We arrived back to our rental home, thanked my sister-in-law for spending her evening babysitting Joe so we could attend the concert and settled in for the night. I was surprised to find a beautiful red rose sitting on our kitchen table in a glass of water…not putting the puzzle pieces together until the next day, I realized I had found the rose  within the hour of hearing the news from our agent that the house was still ours. I felt the goosebumps appear on my skin as I thought of St. Therese; we had asked for her intercession and there, on the day of our answered prayer, was a beautiful rose waiting for us- a tangible reminder for us of God’s faithfulness and nearness to even the smallest worries in our lives.

We have now been living in our sweet little home for half a year, despite other road bumps encountered before the deal was totally sealed (another post for another time) and could not be more grateful or blessed to be where we are at. We are nearer to my parents, to some of our best friends, to our Church Community…and over the past year have had the blessing of getting to know our next door neighbor, Ms. Barbara, who we have been able to help serve through some difficult transitions.

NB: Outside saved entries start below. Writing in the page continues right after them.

Mn3Ga2Ge (Cmmm); ML-r²SCAN; ħω_p (intraband, unscreened) 3.94 eV
YSb6Se6 (Cmcm, orthorhombic); ML-r2SCAN+rVV10; ħω_p (intraband, unscreened) 3.16 eV
Zn4O5 (I4/m); ML-r²SCAN; ħω_p (intraband, unscreened) 3.02 eV
Pt3Mo (R-3m, rhombohedral); ML-r²SCAN; ħω_p (intraband, unscreened) 6.67 eV
La2CaNi2 (C2/c); ML-r²SCAN; ħω_p (intraband, unscreened) 2.27 eV
MgFeMnP2 (I-4m2, tetragonal); ML-r²SCAN; ħω_p (intraband, unscreened) 2.34 eV
La6Si2AsTe3 (C2/m, monoclinic); ML-r2SCAN+rVV10; ħω_p (intraband, unscreened) 2.63 eV
Ti6NiCu (R-3m, rhombohedral); ML-r²SCAN; ħω_p (intraband, unscreened) 2.28 eV
Pt8W2Mo (C2/m, monoclinic); ML-r²SCAN; ħω_p (intraband, unscreened) 3.58 eV
Ba2Ag3AuZn4 (P-4m2, tetragonal); ML-r²SCAN; ħω_p (intraband, unscreened) 4.41 eV
Cu6Si6Pt19Pb2 (Cmmm, orthorhombic); ML-r²SCAN; ħω_p (intraband, unscreened) 3.66 eV
Fe4Cu2Ni9 (C2/m, monoclinic); ML-r²SCAN; ħω_p (intraband, unscreened) 5.79 eV
Ga45BAs15P3 (P4/mmm, tetragonal); ML-r²SCAN; ħω_p (intraband, unscreened) 3.86 eV
Au3O4 (C2/m, monoclinic); ML-r2SCAN+rVV10; ħω_p (intraband, unscreened) 2.45 eV
Mg4GeGa2Au (R-3m, rhombohedral); ML-r²SCAN; ħω_p (intraband, unscreened) 7.60 eV
Pt3Mg3Bi2 (Pmmm, orthorhombic); ML-r²SCAN; ħω_p (intraband, unscreened) 5.39 eV
Y2AuV4Ga3 (P-4m2, tetragonal); ML-r²SCAN; ħω_p (intraband, unscreened) 2.38 eV
Mg3Al2 (P4/mbm); ML-r²SCAN; ħω_p (intraband, unscreened) 7.03 eV
Zr2CuZn3 (Fmmm, orthorhombic); ML-r²SCAN; ħω_p (intraband, unscreened) 4.06 eV
LaScAg (Cm, monoclinic); ML-r²SCAN; ħω_p (intraband, unscreened) 2.48 eV
Bi3Co4O12 (Im-3); ML-r2SCAN+U; ħω_p (intraband, unscreened) 1.56 eV
Sr2PtZn2 (C2/m); ML-r²SCAN; ħω_p (intraband, unscreened) 3.32 eV
Ca2CuGeC2 (Pmmm, orthorhombic); ML-r²SCAN; ħω_p (intraband, unscreened) 3.45 eV
La4YON4 (I4/m, tetragonal); ML-r2SCAN+rVV10; ħω_p (intraband, unscreened) 3.52 eV
Y6Ag5Ge (P-1); ML-r²SCAN; ħω_p (intraband, unscreened) 2.48 eV
Fe3MnZn4 (Pmmm, orthorhombic); ML-r²SCAN; ħω_p (intraband, unscreened) 5.02 eV
PdSi3 (P2_1/m, monoclinic); ML-r²SCAN; ħω_p (intraband, unscreened) 4.10 eV
Ta4Zn3 (P6/mmm, hexagonal); ML-r²SCAN; ħω_p (intraband, unscreened) 4.05 eV
YAg5Al7 (Imm2); ML-r²SCAN; ħω_p (intraband, unscreened) 4.56 eV
Hf2Sc6Ga41Pd3 (P-6m2, hexagonal); ML-r²SCAN; ħω_p (intraband, unscreened) 3.96 eV
AuCo2Si4 (R-3m, rhombohedral); ML-r²SCAN; ħω_p (intraband, unscreened) 5.81 eV
V2NiS6 (C2/m, monoclinic); ML-r2SCAN+rVV10; ħω_p (intraband, unscreened) 1.75 eV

Values estimated by a neural network

[ML-r2SCAN] Sn2Pb3Ba (Cmcm), neutral Ba-site vacancy (V_Ba), Ba-rich: ΔEf = 2.94 eV
[ML-r²SCAN+U] Ta2Mn5Te20Pt3O50 (P-1): electron effective mass = 4.8 mₑ
[ML-r2SCAN] crystalline Hf3AlN4 electrode on Al2O3 (remark: a learned potential made the glass; this method failed a lab check): effective gate work function φm,eff = 4.51 eV
[ML-r2SCAN] Ga2NbTi3 (P4/mmm): ΔHf = -0.37 eV atom⁻¹
[ML-r2SCAN] MnGe2 (C2/m): shear modulus G = 46.7 GPa
[ML-r²SCAN+rVV10 with HSE06 band edges] TbKS2 (R-3m), Tb-site vacancy (V_Tb), in the growth that favours it most (remark: further charges may be stable): midgap formation energy = 2.70 eV
[ML-r2SCAN] solid solution of zinc in aluminum at a temperature of 500 K: free energy of solute segregation to grain boundaries = -0.16 eV
[ML-r2SCAN] Au2IrNb4Ti15Ta2 (I4/mmm): ΔHf = -0.18 eV atom⁻¹
[ML-HSE06] RbSi3P2S2 (P-4m2), (102) surface, from the bulk band edges: IP = 5.16 eV
[ML-r2SCAN] SnNa2S3 (Cmce): high-frequency dielectric constant ε∞ (r2SCAN) = 4.25
[ML-r2SCAN] Ga2GePo (I-42d): bulk resistivity at room temperature = 39.7 μΩ-cm
[ML-r2SCAN] Ba3LaPd4 (P4/mmm): bulk modulus B = 42.4 GPa
[ML-r²SCAN+rVV10] a-Si0.42Al0.38Mg0.2O1.61 (remark: a learned potential made the glass): density (d) = 2.73 g/cm^3
[ML-r2SCAN] largely disordered ScRh electrode on Al2O3, with 7 interfacial O atoms per nm² (remark: a learned potential made the glass; this method failed a lab check): effective gate work function φm,eff = 3.97 eV
[ML-r²SCAN+rVV10] monolayer SnS on V(110): rigid work of separation = 4.72 J m-2
[ML-r²SCAN+rVV10 with HSE06 band edges] Ti (0001) on a X1 oxyorthosilicate-structured La2SiO5 (−101) substrate: ΦBn = 1.67 eV
[ML-r2SCAN] WSn2Nb6Ta10Hf6 (P-62m), (11-21) surface plane: E_surf = 2.22 J m-2
[ML-r2SCAN] AgZnAl2Na6As5 (Cm): predicted energy gap = 0.83 eV
[ML-r²SCAN+rVV10] hexagonal WB2 (0001)/tetragonal Ga2AsP (112) [zincblende (110)] stack (remark: this method failed a lab check): separation work = 3.18 J m-2
[ML-r2SCAN] IrMn5Te8 (F-43m): bulk modulus B = 54 GPa
[ML-r²SCAN+rVV10 with HSE06 band edges] antiperovskite Ti3InN (111) on rhombohedral Sb2Te3 (0001) (remark: this method failed a lab check): ΦBn = -0.22 eV
[ML-r²SCAN+rVV10] SnGa3Co4 (Im-3m): predicted energy gap = 0.00 eV
[ML-r2SCAN] Pd3Sr electrode on HfO2, with 2 interfacial O atoms per nm² (remark: a learned potential made the glass): unrelaxed work of adhesion = 2.66 J m-2
[ML-r²SCAN+rVV10] Bi3Hf11Cs (P-3m1): bulk modulus B = 46.1 GPa
[ML-HSE06] AgSmSe2 (P3m1) (remark: 4f levels left out): predicted energy gap = 2.36 eV
[ML-r²SCAN+rVV10] C10H9HgAs4S (P-1): effective mass (holes) = 2.95 mₑ
[ML-r²SCAN+rVV10] InGa2CrS6 (C2/c) (remark: without LO-TO splitting): ω_max(Γ) = 401 1/cm
[ML-r2SCAN] ZnAl2Th (Pmmn): predicted energy gap = 0.00 eV
[ML-r2SCAN] La2Rh4PtAl3 (P-4m2): predicted energy gap = 0.00 eV
[ML-r2SCAN] solid solution of chromium in tungsten at a temperature of 650 K: free energy of solute segregation to grain boundaries = -0.61 eV
[ML-HSE06+SOC] In0.9375Al0.0625As0.875Sb0.125/In0.8125Ga0.1875As on In0.625Al0.375As(001) (remark: this method failed a lab check): conduction band discontinuity ΔEc (positive if higher in In0.8125Ga0.1875As) = -0.06 eV
[ML-r2SCAN] Si2Ag8Sb3As (Cc), (110) surface plane: E_surf = 0.53 J m-2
Fm-3m GeTe(110) on R-3c LaAlO3(0001), fit 2 by ML-r2SCAN+rVV10 with HSE06 band edges -> valence band discontinuity ΔEv (positive if higher in GeTe) 3.9 eV
Sr2Mg(NO3)2 in R-3m, No. 166, Ba_Sr center by ML-HSE06 (remark: further charges may be stable) -> E(+/0) - E_VBM 0.6 eV
(210)-oriented Mg3GaO surface in Pm-3m, No. 221 by ML-PBEsol -> work function Φ 3.6 eV
HfNb3V8 in P3m1, No. 156 by ML-r²SCAN -> bulk modulus K 179 GPa
Tl5O2 in C2/c, (010) surface by ML-RPBE -> RPBE adsorption energy of C 4.5 eV
BaNiO3 in P6_3/mmc, No. 194, H_i center by ML-r2SCAN with HSE06 band edges (remark: further charges may be stable) -> E(+/0) - E_VBM 2.3 eV
(100)-oriented CuCo2Se4 surface in Fd-3m, No. 227 by ML-r²SCAN -> H adsorption energy (r2SCAN) -0.2 eV
Cr(110)–Mo2B(101) (CuAl2 type) interface by ML-r2SCAN+rVV10 (remark: this method failed a lab check) -> ideal work of separation (W_sep) 4.6 J/m2
a-Ga0.7Al0.3O1.5/GaN stack by ML-r2SCAN with hybrid band edges (remark: a learned potential made the glass; this method failed a lab check) -> ΔEc (barrier for electrons) 0.9 eV
LiCd2IBr2ClF in P2_1, No. 4 by ML-HSE06 -> estimated Eg 3.4 eV
LaPdSi2 in Cmcm by ML-r²SCAN -> ΔEf -0.9 eV per atom
MnSnGeO5 in C2/c, No. 15, O vacancy (V_O) diffusion, ion charge: -2, path: the easiest by ML-HSE06 on a learned potential's paths -> diffusion barrier 0.7 eV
Estimates, from a fitted model

For each compound: ML-estimated lattice constant a [Å]; ML-estimated Young's modulus [GPa]; ML-estimated isotropic shear modulus [GPa]; ML-estimated mean atomic volume [Å³]
PHg [#221]: 4.42 58 22.2 22.2
BaSrZn2Sn0.5Ge1.5 [#164]: 4.56 72 30.4 27.0
OsBi6SrI12 [#148]: 11.5 22.0 8.5 39.9
Cu3RhSGa3 [R3m]: 5.20 118 44.0 14.65
Zr0.99Hf0.01SSe [P-3m1]: 3.73 60 24.8 23.8
TaGaPb2O6 [#160]: 5.49 149 58 13.10
Ba0.49Y0.51FeO2.9 [#221]: 3.92 201 79 12.19
Mg0.0111Zn0.9889S [F-43m]: 5.46 86 32.3 19.83
Au7Ni2 [#189]: 4.71 107 37.0 15.55
GaBiSm [#189]: 6.5 79 30.9 26.2
RbMn2Ge2 [#139]: 4.25 61 25.9 22.6
FeAlCe3S7 [#173]: 10.1 74 28.2 22.0
TaTl0.0045Cu0.0255S2 [#194]: 3.42 82 33.2 19.38
SrZn4DyS7 [P31c]: 7.9 80 30.5 21.2
HfCoGa [P-62c]: 6.9 197 75 15.39
CuSr2RbO5 [#123]: 5.15 77 29.7 15.97
Ca13B6H8N12 [#176]: 6.05 80 31.7 13.63
Ni4Sb10.98Sn1.02 [#204]: 8.6 110 41.6 22.4
Mn3RhTa2 [#194]: 4.78 260 102 13.99
YMgSn [P-62m]: 6.30 97 39.7 25.2
Ca0.32Sr0.68Co1.93As2 [#139]: 3.98 101 40.3 17.91
B6Rh12Y [#166]: 8.7 247 91 12.24
Sn3Mg5Rb2 [#139]: 4.93 39.5 16.8 30.3
EuAuSi [#187]: 4.39 93 37.0 22.2
N2Zr [#227]: 5.00 419 173 10.13
MnSiB2Ru4 [#140]: 6.6 307 125 11.48
Hg4Ni4Zr3 [#121]: 7.4 132 47.5 17.10
LaSi4Pt4 [#86]: 7.8 166 60 16.96
La3B2Cl3O6 [#176]: 7.9 92 35.5 15.78
BiScCl [#216]: 5.44 43.7 16.5 26.8
Ho2O2In [#127]: 4.70 102 40.9 18.63
Rh2Al3Ce [#191]: 6.3 168 63 17.39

triclinic Mg₂(STe₃)(STe₄) (space group P-1) was studied in ML-DFT (r2SCAN), where its effective hole mass equals 0.76 m0. rhombohedral Cs₃BaIn₂As₃O₁₀ (space group R32) was studied in ML-r2SCAN, averaged at 300 K, over all directions, where its direction-averaged hole mass equals 3.7 m0. Within ML-DFT (r2SCAN), orthorhombic LiHgLaS₃ (space group Pnma) is found to have an effective hole mass of 1.41 m0. triclinic Mg₂ZrZn₅Te₆Se₃ (space group P-1) was studied in ML-HSE06 with spin-orbit coupling where it matters, averaged at 300 K, over all directions, where its direction-averaged hole mass from HSE06 equals 0.52 m0.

Estimates, from a fitted model

# ML-estimated band gap [electron-volts]; ML-estimated thermal conductivity [W/(m K)]
BaTeO0.12S2.88 2.18 0.67
SnH5CBrI2N2 1.81 1.05
Nd0.8Sc1.2O3 5.53 3.69
BaErAgSe3 2.12 0.95
EuH5Se2O8 3.40 1.92
KClSe2O7 4.15 1.32
LiIn7As2Se8 1.44 1.87
Cs2TiTe3O9 3.43 0.77
YI3F6 2.63 1.05
Cs3As2Cl9 3.07 0.477
LaBP2 0.96 5.5
Tb0.99Ho0.01N (#225) 1.46 9.2
Rb0.4K0.6Cl 8.22 2.64
Ag0.08Tl0.72Co1.6Se2 0.61 1.12
Cs2Sn0.7Ge0.3Cl6 4.38 0.68
MnTe0.4Se0.6 2.19 1.97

{"compound": "orthorhombic As1 Ir1 Se1", "space_group": "Pca2₁", "method": "ML-r2SCAN", "effective mass of electrons [m0]": 0.5}
{"compound": "Mg₄Nb₂O₉(0001) (P3̄c1) on a Ti₂GaC(0001) (P6₃/mmc) substrate", "method": "ML-r2SCAN+rVV10", "remark": "this method failed a lab check", "work of separation W_sep [J m-2]": 2.6}
{"compound": "Pnma TiB(210) on Cmcm FeAl6(001)", "method": "ML-r2SCAN+rVV10", "remark": "this method failed a lab check", "work of separation W_sep [J m-2]": 3.4}
{"compound": "tetragonal Al1 Li1 Te4 Zn2", "space_group": "I4̄", "method": "ML-HSE06", "E_form [eV/atom]": -0.7}
{"compound": "YZn on H-terminated diamond(001)", "method": "ML-r2SCAN", "interfacial energy σ [J m-2]": 1.2}
{"compound": "orthorhombic B3 Ru1 Ta3", "space_group": "Cmcm", "system": "(0 0 1) slab", "method": "ML-r2SCAN", "surface energy σ [J m-2]": 3.4}
{"compound": "BaZrₓHf₁₋ₓO₃ (x = 0.75)/SrₓPb₁₋ₓHfO₃ (x = 0.5) heterostructure grown on Ba₀.₅Sr₀.₅TiO₃(001)", "method": "an ML model of a dielectric-dependent hybrid with spin–orbit coupling", "remark": "this method failed a lab check", "CBO (Sr₀.₅Pb₀.₅HfO₃ relative to BaZr₀.₇₅Hf₀.₂₅O₃) [eV]": -0.2}
{"compound": "titanium carbide (100)/1L-α-In₂Se₃ (tetrahedral indium down)", "method": "ML-r2SCAN+rVV10", "work of separation without relaxation [J m-2]": 0.3}
{"compound": "Bi2OSe4", "space_group": "I4/m", "method": "ML-r2SCAN+rVV10", "bulk modulus B0 [GPa]": 35}
{"compound": "rhombohedral As6 Mg4 Si3 Te1", "space_group": "R3", "system": "temperature: 300", "method": "ML-r2SCAN", "average lattice thermal conductivity κL at room temperature without isotope scattering (Boltzmann transport equation, r2SCAN) [W m⁻¹ K⁻¹]": 11}
{"compound": "Ag", "space_group": "Fm-3m", "system": "dilute Mo solute", "method": "ML-r2SCAN", "E_sol relative to the pure solute element [eV]": 2.6}
{"compound": "CaLa2Fe3Ru3Si6", "space_group": "I-4m2", "system": "(001) surface", "method": "ML-r2SCAN", "workfunction [eV]": 2.0}
{"compound": "cubic Ga2 Mn6 N1 Y1", "space_group": "Fm3̄m", "method": "ML-r2SCAN", "free-carrier plasma frequency [eV]": 2.4}
{"compound": "monoclinic La1 S3 Sn1", "space_group": "P2₁/c", "method": "ML-r2SCAN+D4", "E_form [eV/atom]": -1.4}
{"compound": "orthorhombic Al1 In1 O4 Sn1", "space_group": "Pnma", "system": "neutral oxygen vacancy (V_O), under oxygen-rich conditions", "method": "ML-r2SCAN", "formation enthalpy [eV]": 4.5}
{"compound": "F-43m HoNiSb(110) on I-4 InPS4(100)", "method": "ML-r2SCAN+rVV10", "remark": "this method failed a lab check", "work of separation W_sep [J m-2]": 1.4}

As in many other places in my life, I look back on the (literal) shut doors with gratitude, awe- humbled to have been able to witness the Holy Spirit moving so clearly in our chaotic discernment. Not only has this house become the safe-haven for our domestic Church, the place we pray and grow and learn together, but it is a physical reminder of what happens when we follow the example of saints like Therese and trust wholeheartedly in Jesus; when we step into His loving arms and relinquish our will and surrender the control we never really had to begin with, He provides.